Which brings us, of course, to what is no longer America's sport, baseball. Interest here has fallen off as much as it has for the NBA and the umpires have become traditional in some respects and outrageous in others. Stealing second base or seeing the start of a double play is an exercise out of Hollywood. In the first instance, a caught throw from the catcher and a sweeping gloved hand that even looks close is cause to call the future Willie Sutton out. The fact that he was in before the tag makes no difference at all. A move worthy of Nuryev by the shortstop or second baseman is all that is needed for the arm to go up.
Over the years, the umpires have been highly criticized for their calls on the field.
Breaking up a double play is no longer a hard slide into second. It is the MLB version of Kamikaze pilots looking for a target to hit no matter where that target might be. Getting to second base safely might not ever have entered anyone's mind. And, it has been legal for years. Incredible!
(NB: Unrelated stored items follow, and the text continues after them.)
First-principles data

compound	symmetry	functional	result	experimental value
In2AlN3	No. 119	MACE-MPA-0 (machine-learned potential)	G_H 60.95 GPa; Young's modulus (Voigt–Reuss–Hill average) 159.2 GPa; second-order elastic constant C11 233.1 GPa; second-order elastic constant C12 53.81 GPa; second-order elastic constant C13 115.9 GPa; second-order elastic constant C33 196.8 GPa	-
NaYO2	No. 166	DFT-PBEsol	V/N 13.6 Å^3/atom	NaYO2 (C2/c): volume 13.62 Å³/atom (diffraction)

Simulation summary

NaCl-type neodymium monosulfide, uniaxially strained by +1.2% along [001]
functional: DFT (PBEsol)
mean density of states in a window of roughly ±0.2 eV centred on EF: 1.724 states/eV per atom
mean carrier speed at the Fermi energy: 1.511 10⁵ m/s
spin polarisation of the electronic states near the Fermi level: 85.63 %
highest spin moment of any atom: 3.709 μ_B

LiScFe2O4 [P4/mmm], at 2 GPa
functional: DFT (PBE)
mean density of states in a window of roughly ±0.2 eV centred on EF: 0.453 states/eV per atom
spin polarisation of the electronic states near the Fermi level: -58.91 %
highest spin moment of any atom: 2.542 μ_B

crystal  symmetry  case  theory  remark  mean electron mass [electron masses]
C8H5FN2O6  P-1, No. 2  -  r2SCAN+D3(BJ)  doubtful  9.15
Cu4InGaAl2S8  Amm2  +2% uniaxial strain along [100]  GLLB-SC  -  0.23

When an O atom (neighbours Ga at 1.85 Å (which has 5 O), In at 2.08 Å (6 O), In at 2.13 Å (6 O)) in amorphous In-Ga-Zn oxide (In:Ga:Zn = 2:1:1) (defect-free, quenched sample 2, 1 eV broadening, energy scale calibrated to ZnO's measured peak) is calculated with r²SCAN with a full core hole (remark: such values missed their lab check; a learned potential made the glass), the O K-edge absorption onset at a cross section of 0.25 Mb is 532.07 eV, the E_centroid (O K-edge XAS, 528–548 eV) is 539.04 eV, the photon energy of the 1st of 3 absorption maxima at the oxygen K edge is 533.6 eV, the O K-edge absorption peak energy (2nd of 3 peaks) is 538.9 eV and the O K-edge XANES peak position (peak 3 of 3) is 540.7 eV.
We ran LAK with a full core hole on r²SCAN geometries on an O atom (neighbours Zn at 1.94 Å (which has 3 O), Zn at 1.96 Å (4 O), Zn at 2.11 Å (4 O), Zn at 2.26 Å (4 O); 2.72 Å from the defect) at an O vacancy (charge 0; the missing O was bonded to 1 In, 1 Ga and 2 Zn; nearest metals Ga at 1.7 Å, Zn at 1.7 Å, In at 1.8 Å, Zn at 2.3 Å and In at 3.4 Å) in amorphous In-Ga-Zn-O (In:Ga:Zn = 1:1:2) (1 eV broadening applied, energy calibrant: measured ZnO peak) (remark: such values missed their lab check; a learned potential made the glass) and found that its O K-edge absorption onset at a cross section of 0.25 Mb is 531.78 eV, its E_centroid (O K-edge XAS, 528–548 eV) is 538.19 eV, its photon energy of the 1st of 2 absorption maxima at the oxygen K edge is 533.2 eV and its O K-edge absorption peak energy (2nd of 2 peaks) is 541.9 eV.
We ran LAK with a full core hole on r²SCAN geometries on an O atom (of a hydroxyl; neighbours Ga at 2.02 Å (which has 5 O), Zn at 2.02 Å (5 O), Ga at 2.08 Å (5 O); H at 0.970 Å; 0.97 Å from the defect) at interstitial H (charge +1; as a hydroxyl; nearest metals Ga at 2.4 Å, Ga at 2.7 Å, Zn at 2.7 Å, Ga at 2.8 Å and Ga at 3.2 Å) in amorphous InGaZnO4 (1 eV broadening, energy scale calibrated to ZnO's measured peak) (remark: such values missed their lab check; a learned potential made the glass; includes a lasting rearrangement of the glass) and found that its O K-edge absorption onset at a cross section of 0.25 Mb is 533.89 eV, its E_centroid (O K-edge XAS, 528–548 eV) is 539.79 eV, its photon energy of the 1st of 2 absorption maxima at the oxygen K edge is 536.4 eV and its O K-edge absorption peak energy (2nd of 2 peaks) is 542.8 eV.
We ran r²SCAN with a full core hole on a hydroxyl's O at interstitial H (charge +1) in amorphous In-Ga oxide (In:Ga = 3:1) (remark: such values missed their lab check; a learned potential made the glass; some sites aren't minima in HSE06; some sites include a lasting rearrangement of the glass) and found that its ⟨E_onset⟩ of the O K edge (mean of 16 sites, σ_abs = 0.25 Mb, broadening 1 eV, aligned to exp. ZnO peak) is 533.50 eV, its minimum O K-edge absorption onset over 16 sites (cross-section threshold 0.25 Mb, 1 eV broadening, calibrated to the measured ZnO peak) is 532.73 eV, its oxygen K-edge X-ray absorption threshold, highest of 16 sites, taken where the cross section reaches 0.25 Mb with 1 eV broadening and calibration against the measured peak of ZnO is 534.24 eV, its O K-edge onset std. dev. (1σ, 16 sites) is 0.35 eV, its mean O K-edge onset energy of the 4 sites coordinated by 2 In and 1 Ga (at a cross section of 0.25 Mb, 1 eV broadening, aligned to the experimental ZnO peak) is 533.70 eV and its average K-edge X-ray absorption threshold of the 9 oxygen sites bound to 3 In, taken where the cross section reaches 0.25 Mb with 1 eV broadening and calibration against the measured peak of ZnO is 533.33 eV.
When an O atom (neighbours Ga at 1.81 Å (which has 5 O), Ga at 1.90 Å (6 O), Ga at 2.23 Å (5 O)) in amorphous Ga2O3 (quenched structure 3, no defects, broadening of 1 eV, energy axis shifted so the ZnO peak matches experiment) is calculated with r²SCAN with half a core hole (remark: such values missed their lab check; a learned potential made the glass), the O K-edge absorption onset at a cross section of 0.25 Mb is 532.26 eV, the E_centroid (O K-edge XAS, 528–548 eV) is 539.29 eV, the photon energy of the 1st of 4 absorption maxima at the oxygen K edge is 534.0 eV, the O K-edge absorption peak energy (2nd of 4 peaks) is 537.1 eV, the O K-edge XANES peak position (peak 3 of 4) is 540.0 eV and the X-ray absorption peak energy E_p (O K edge, 4th of 4 peaks) is 542.2 eV.
We ran r²SCAN with half a core hole on an O atom (neighbours Zn at 1.88 Å (which has 4 O), Zn at 1.91 Å (4 O), In at 2.14 Å (6 O)) in amorphous In-Ga-Zn oxide (In:Ga:Zn = 3:1:2) (defect-free, quenched sample 2, 1 eV broadening, energy scale calibrated to ZnO's measured peak) (remark: such values missed their lab check; a learned potential made the glass) and found that its O K-edge absorption onset at a cross section of 0.25 Mb is 531.36 eV, its E_centroid (O K-edge XAS, 528–548 eV) is 538.60 eV, its photon energy of the 1st of 4 absorption maxima at the oxygen K edge is 534.3 eV, its O K-edge absorption peak energy (2nd of 4 peaks) is 536.4 eV, its O K-edge XANES peak position (peak 3 of 4) is 540.2 eV and its X-ray absorption peak energy E_p (O K edge, 4th of 4 peaks) is 546.5 eV.
We ran r²SCAN with a full core hole on an O atom (neighbours Zn at 1.96 Å (which has 4 O), Zn at 2.09 Å (5 O), In at 2.16 Å (6 O), In at 2.18 Å (6 O)) in amorphous In-Ga-Zn-O (In:Ga:Zn = 5:1:3) (quenched structure 1, no defects, broadening of 1 eV, energy axis shifted so the ZnO peak matches experiment) (remark: such values missed their lab check; a learned potential made the glass) and found that its O K-edge absorption onset at a cross section of 0.25 Mb is 531.96 eV, its E_centroid (O K-edge XAS, 528–548 eV) is 538.29 eV, its photon energy of the 1st of 2 absorption maxima at the oxygen K edge is 533.7 eV and its O K-edge absorption peak energy (2nd of 2 peaks) is 538.3 eV.
When an O atom (neighbours In at 2.04 Å (which has 4 O), In at 2.08 Å (6 O), In at 2.15 Å (5 O); 2.31 Å from the defect) at an O vacancy (charge 0; the missing O was bonded to 4 In; nearest metals In at 1.8 Å, In at 2.0 Å, In at 2.6 Å, In at 3.0 Å and In at 3.7 Å) in amorphous In2O3 (1 eV broadening applied, energy calibrant: measured ZnO peak) is calculated with LAK with a full core hole on r²SCAN geometries (remark: such values missed their lab check; a learned potential made the glass; it may ionize in a larger cell), the O K-edge absorption onset at a cross section of 0.25 Mb is 530.88 eV, the E_centroid (O K-edge XAS, 528–548 eV) is 538.21 eV, the photon energy of the 1st of 4 absorption maxima at the oxygen K edge is 532.6 eV, the O K-edge absorption peak energy (2nd of 4 peaks) is 534.4 eV, the O K-edge XANES peak position (peak 3 of 4) is 537.3 eV and the X-ray absorption peak energy E_p (O K edge, 4th of 4 peaks) is 539.8 eV.
We ran r²SCAN with half a core hole on an O atom (neighbours Ga at 1.92 Å (which has 5 O), Zn at 2.00 Å (4 O), In at 2.04 Å (5 O)) in amorphous In-Ga-Zn-O (In:Ga:Zn = 2:1:2) (quenched structure 2, no defects, broadening of 1 eV, energy axis shifted so the ZnO peak matches experiment) (remark: such values missed their lab check; a learned potential made the glass) and found that its O K-edge absorption onset at a cross section of 0.25 Mb is 531.38 eV, its E_centroid (O K-edge XAS, 528–548 eV) is 538.78 eV, its photon energy of the 1st of 4 absorption maxima at the oxygen K edge is 534.7 eV, its O K-edge absorption peak energy (2nd of 4 peaks) is 539.6 eV, its O K-edge XANES peak position (peak 3 of 4) is 544.2 eV and its X-ray absorption peak energy E_p (O K edge, 4th of 4 peaks) is 546.3 eV.
When an O atom (neighbours Ga at 1.82 Å (which has 4 O), Ga at 1.84 Å (5 O), Zn at 2.05 Å (5 O)) in amorphous In-Ga-Zn oxide (In:Ga:Zn = 1:2:1) (defect-free, quenched sample 3, 1 eV broadening, energy scale calibrated to ZnO's measured peak) is calculated with r²SCAN with a full core hole (remark: such values missed their lab check; a learned potential made the glass), the O K-edge absorption onset at a cross section of 0.25 Mb is 532.41 eV, the E_centroid (O K-edge XAS, 528–548 eV) is 539.04 eV, the photon energy of the 1st of 2 absorption maxima at the oxygen K edge is 534.6 eV and the O K-edge absorption peak energy (2nd of 2 peaks) is 538.7 eV.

Then there is the invisible strike zone with the consistency of the current stock market. The top of the strike zone is midway between the top of the shoulders and the top of the belt. The latter is determined, by the way, when the player is ready to swing at the pitch, not when he is waiting for it. And the bottom of the strike zone is beneath the kneecap. Got it? Strikeouts per game have increased and walks have decreased. When you talk about a pitch being over the plate, give me a break. Anything a foot or so outside the plate is being called a strike these days. And that is insanely commented upon by announcers who use such commentary as "Just missed the outside corner." Bless television replays for truth and accuracy.
Baseball wants to cut down on offense and shorten the length of games. Plain, pure and simple. The umpires, the tails here, are wagging in so many different directions that a pound could not keep them under control. Every mutt is a different pedigree. Confusion about what is a strike and what is not is running wild from park to park, team to team, umpire to umpire. Pitchers have to vary with every game. The heck with the book interpretation. Anything close is a strike. Make that anything is a strike, potentially. Every umpire is different and that means every strike zone will vary as well. Makes for a fun night at the plate all around.
The dogs of sports are no longer barking as they have done for years. Instead, the tails that possess the whistles are leading the way, from the rear. Does anything in sports ever change for the better lately? You gotta be kidding!